Talk about made in Japan: check out these youngsters kicking ass on Deep Purple’s “Burn”

By Steve Newton

I remember when Ian Gillan and Roger Glover quit Deep Purple after 1973’s Who Do We Think We Are album. I was pretty devastated because, after spending countless hours gorging on LPs like Fireball and the double-live colossus Made in Japan–Purple was one of my favourite bands.

I couldn’t quite imagine them without Gillan on the mike.

But then 1974 came around, Gillan and Glover were replaced by David Coverdale and Glenn Hughes, and the band released Burn. Although it took me a while to wrap my head around Coverdale’s vocals–I actually thought Hughes was a much better singer–it was clear from the opening title track that the Deep Purple legacy was in good hands.
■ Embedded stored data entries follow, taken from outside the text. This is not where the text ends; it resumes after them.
- C1 Cu1 Fe1 [R-3m]: DFT-r2SCAN formation energy 0.3 eV/atom
- Tl2NiGeO4 [P-1]: r2SCAN+U formation energy -1.3 eV/atom
- Ga1 Mo2 O6 [Pc]: r2SCAN+U formation energy -2.0 eV/atom
- Au8 Bi2 S1 [P2_1/m], no spin: r2SCAN+rVV10 formation energy 0.0 eV/atom
- Au4 F1 P2 Y1 [Pm]: r2SCAN+rVV10 formation energy -1.0 eV/atom
- Fe6 Mn1 O32 P8 [P1]: r2SCAN+U formation energy -2.1 eV/atom
- Cu3 La1 O6 [C2/m]: DFT-r2SCAN formation energy -1.3 eV/atom
- O5 Sr2 Y2 [Pnma]: DFT-r2SCAN formation energy -3.4 eV/atom
- Sb2 Sr1 Te4 [I4/mmm]: DFT-r2SCAN formation energy -0.5 eV/atom
- CaUO4 [Pca21]: DFT-r2SCAN formation energy -3.4 eV/atom; vs experiment: CaUO4 (R-3m): formation enthalpy -2002.3 kJ/mol (298.15 K, solution calorimetry)
- Bi2 Si2 Zn1 [P1]: r2SCAN+rVV10 formation energy 0.1 eV/atom
- Sc4Mn2CH [Fd-3m], no spin: DFT-r2SCAN formation energy 0.1 eV/atom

Crystal  Symmetry  Functional  Remark  Energy of mixing from Hf3S3Se2Te and Re3S3Se2Te in the Cm structure [meV/atom]
HfRe2S3Se2Te  Cm  rev-vdW-DF2  doubtful: the cell and its end members may not have kept one structure  -106.7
1. gaseous CF3CF2CF2CF2CF2CF2: ωB97M-V//ωB97X-D3(BJ) (remark: not checked against measurements) adiabatic IP 8.82 eV
2. non-crystalline In–Ga–Zn oxide with [In]:[Ga]:[Zn] = 1:2:1, O atom (bonded to 3 Ga; 2.36 Å from the defect) at an O vacancy holding two H (charge +2; as one H on metal and a hydroxyl; the missing O was bonded to 2 In, 1 Ga and 1 Zn; nearest metals Zn at 2.0 Å, Ga at 2.1 Å, In at 2.5 Å, In at 2.9 Å and Ga at 3.2 Å): r²SCAN (remark: such values missed their lab check; a learned potential made the glass) ¹⁷O QCC (C_Q) 5.51 MHz, asymmetry parameter of the nuclear quadrupole interaction 0.42
3. amorphous Ga-Zn-O with Ga:Zn = 1:5, Zn atom (bonded to 4 O at 1.93 to 1.97 Å), quenched structure 2, no defects: LAK on r²SCAN geometries (remark: such values missed their lab check; a learned potential made the glass) ⁶⁷Zn NQCC (C_Q) -6.7 MHz
4. the gas-phase dissociative ionization e⁻ + TiCp(OH)3 → TiCp(OH)2 + OH⁺ + 2 e⁻: ωB97M-V//ωB97X-D3(BJ) (remark: not checked against measurements) reaction threshold energy from thermochemistry at 0 K 16.81 eV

DFT results

compound; symmetry; system; method; remark; result; experiment
Co2RhNi3Mg6; Immm; -; DFT-r2SCAN; -; formation enthalpy 0.00 eV per atom; -
zinc(II) oxide; F-43m; uniaxial strain ε = -0.8% along [110]; r2SCAN+rVV10; -; computed E_g^dir 1.062 eV; unstrained ZnO (zinc blende, F-43m): band gap = 3.27 eV
NaLi5O6; Cm; -; r2SCAN+D3(BJ); doubtful: it includes the strain energy of another functional's geometry; formation energy referenced to the C2/m phases of LiO and NaO 16.00 meV/atom; -
RhPt2Zn; I-4m2; -; DFT-HSE06; -; atomic volume 14.4 Å³ per atom; -
gold; -; -; r2SCAN+SOC; -; "D(E) averaged from about 0.2 eV below to about 0.2 eV above E_F 0.281 states/eV per atom; avg. Fermi velocity v_F 13.57 10⁵ m/s; Drude ħω_p (rms average over x, y and z) 8.915 eV; direction-averaged ρλ 8.492 10⁻¹⁶ Ω m²"; plasma energy = 8.9 eV (Drude fit with constant interband permittivity)
CoPd2Ni; P4/mmm; -; DFT-HSE06; "doubtful: it relaxed to a cell whose proportions differ from the given one's by over 8%; without LO-TO splitting"; maximum zone-center phonon frequency (no LO-TO splitting) 234 1/cm; -
Ti3Mo2; R-3m; biaxial ε_∥ = -1%, (0001) plane; MACE-MPA-0 (machine-learned potential); without LO-TO splitting; maximum zone-center phonon frequency (no LO-TO splitting) 229 1/cm; -
stannite-type Cu2HgGeS4; -; biaxial ε_∥ = -0.5%, (110) plane; PET-OMAD-S (machine-learned potential); without LO-TO splitting; maximum zone-center phonon frequency (no LO-TO splitting) 366 1/cm; -
LiAgSc2Te4; I-4; -; DFT-PBEsol; -; ε(0) 9.7; -
cyclohexaselenium (selenium); -; under 8 GPa; HSE06+D3; -; computed E_gap 1.52 eV; Se (rhombohedral (Se6 rings), R-3) at ambient pressure: band gap = 1.9 eV
CdHgZn2S4; R3m; -; r2SCAN+D3(BJ)-ATM; -; formation enthalpy -0.76 eV per atom; -
B2AsP; Cm; -; vdW-DF3-opt1; -; "maximum zone-centre phonon frequency ω_max of the modelled cell 761.8 1/cm; formation energy referenced to the P63mc phases of BAs and BP 16.42 meV/atom"; -
Fr2WOCl5; I4mm; at 4 GPa; DFT-r2SCAN; -; volume change -17.30 %; -
Pb2SiO4; I4/mmm; -; vdW-DF3-opt2; -; harmonic mean of the directional hole effective masses 0.841 mₑ; -
MoRuRhPt; Pmmm; -; SOGGA; -; formation enthalpy -0.19 eV per atom; -
AgCu2Al; I4/mmm; -; DFT-r2SCAN; -; "product of resistivity and electron mean free path in the ab plane 7.571 10⁻¹⁶ Ω m²; ρλ figure of merit for c-axis transport 7.279 10⁻¹⁶ Ω m²"; -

First-principles data

## (2×1)-reconstructed Si(100) carrying one Br on every dimer atom, etch step (*Si)2SiBr2 + Br(g) → (*Si)SiBr3 + *Si• (Br• breaking the Si-Si back bond; once the site has reacted with 1 Br2), 1.18 nm² cell
r2SCAN+rVV10 results
remark: includes the strain of a crowded layer; one ligand starts as a bridge to another atom; other bonds change too; the saddle covers only part of the step
Si-Br separation at the saddle point (bond formed in the reaction): 2.78 Å
Si-Si interatomic distance at the saddle point, a bond the reaction breaks: 2.37 Å
minimum possible magnitude of the TS imaginary frequency: 172 cm⁻¹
DFT results

Crystal; System; Method; Remark; net GPC (Mo, 200 °C) [atoms/nm²]; net GPC (Mo, 300 °C) [atoms/nm²]
thermal atomic layer deposition of molybdenum on Mo(110) with molybdenum acetylacetonate (Mo(acac)3) followed by CH₃CH₂I and then H₂; doses: 10 Pa for 2 s then 100 Pa for 10 s then 100 Pa for 10 s, with 5 s purges, acac: acetylacetonate; a mean-field microkinetic model on RPBE//rev-vdW-DF2 (worse than guessing on published processes); "this model missed its lab check; the precursor already loosens a ligand as it lands; the model has no sink for the precursor's carbon, so any that stays limits growth; no growth of Mo, with solid C favoured; that may be false, as this functional puts deposition too far uphill"; 0.00; 0.00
Calculated properties

NbVS3Te (space group P3m1) / LDA (VWN) / density of states within about 0.2 eV of the Fermi level 0.728 states/eV per atom / spin polarisation near the Fermi level -0.24 % / largest spin moment on one atom 0.519 μB
Na₂Be₂O₃ (space group P2₁/c) / DFT (PBEsol) / volume 9.0 Å³/atom
Sr₂BiTaO₆ (space group Pmm2) / r2SCAN meta-GGA / calculated smallest direct gap 2.542 eV
SrMg4Hf (space group P-6m2) / SevenNet-l3i5 (machine-learned potential) / volume 26.3 Å³/atom
RbMnTe₂ (space group I4̄m2) / DFT (PBE) / density of states within about 0.2 eV of the Fermi level 0.424 states/eV per atom / mean Fermi velocity 3.709 10⁵ m/s / spin polarisation near the Fermi level 100 % / largest spin moment on one atom 3.764 μB
ordered CdS₀.₂Te₀.₈ (space group R3m) / DFT (PBEsol) / volume 32.4 Å³/atom
GaAlO3 (space group Cm), -0.8% biaxial strain in the (001) plane / DFT (PBE) / electron effective mass 0.31 m_e
orthorhombic perovskite BTO, +1% [010] uniaxial strain / DFT (PBEsol) / longest distance from Ti to its first shell of neighbours 2.195 Å / mean transverse strain -0.116 %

## Ca3Ce2PaP6 (C2/m)
r2SCAN meta-GGA results
sizes of spin moments (with spin-orbit coupling, Ce): 0.55 μB
net spin moment (with spin-orbit coupling): 0.97 μB per formula unit

## Ti5MnPt6 (Immm)
r2SCAN meta-GGA results
sizes of spin moments (with spin-orbit coupling, Mn): 3.89 μB
net spin moment (with spin-orbit coupling): 0.60 μB per formula unit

Some 50 or so years later I still get a major buzz from hearing “Burn”, and as I mentioned in a blog post a couple years back, a lot of that has to do with the wicked drumming of Ian Paice.

And now it looks like it’s not only old farts like myself who get psyched up by that song. I recently came across a video of a band composed of five Japanese teenagers who really know how to “Burn” up the stage. These kids–ranging in age from 10 to 18–prove once and for all that, as Triumph’s Gil Moore sang back in ’84, “rock and roll lives and breathes in the hearts of the young”.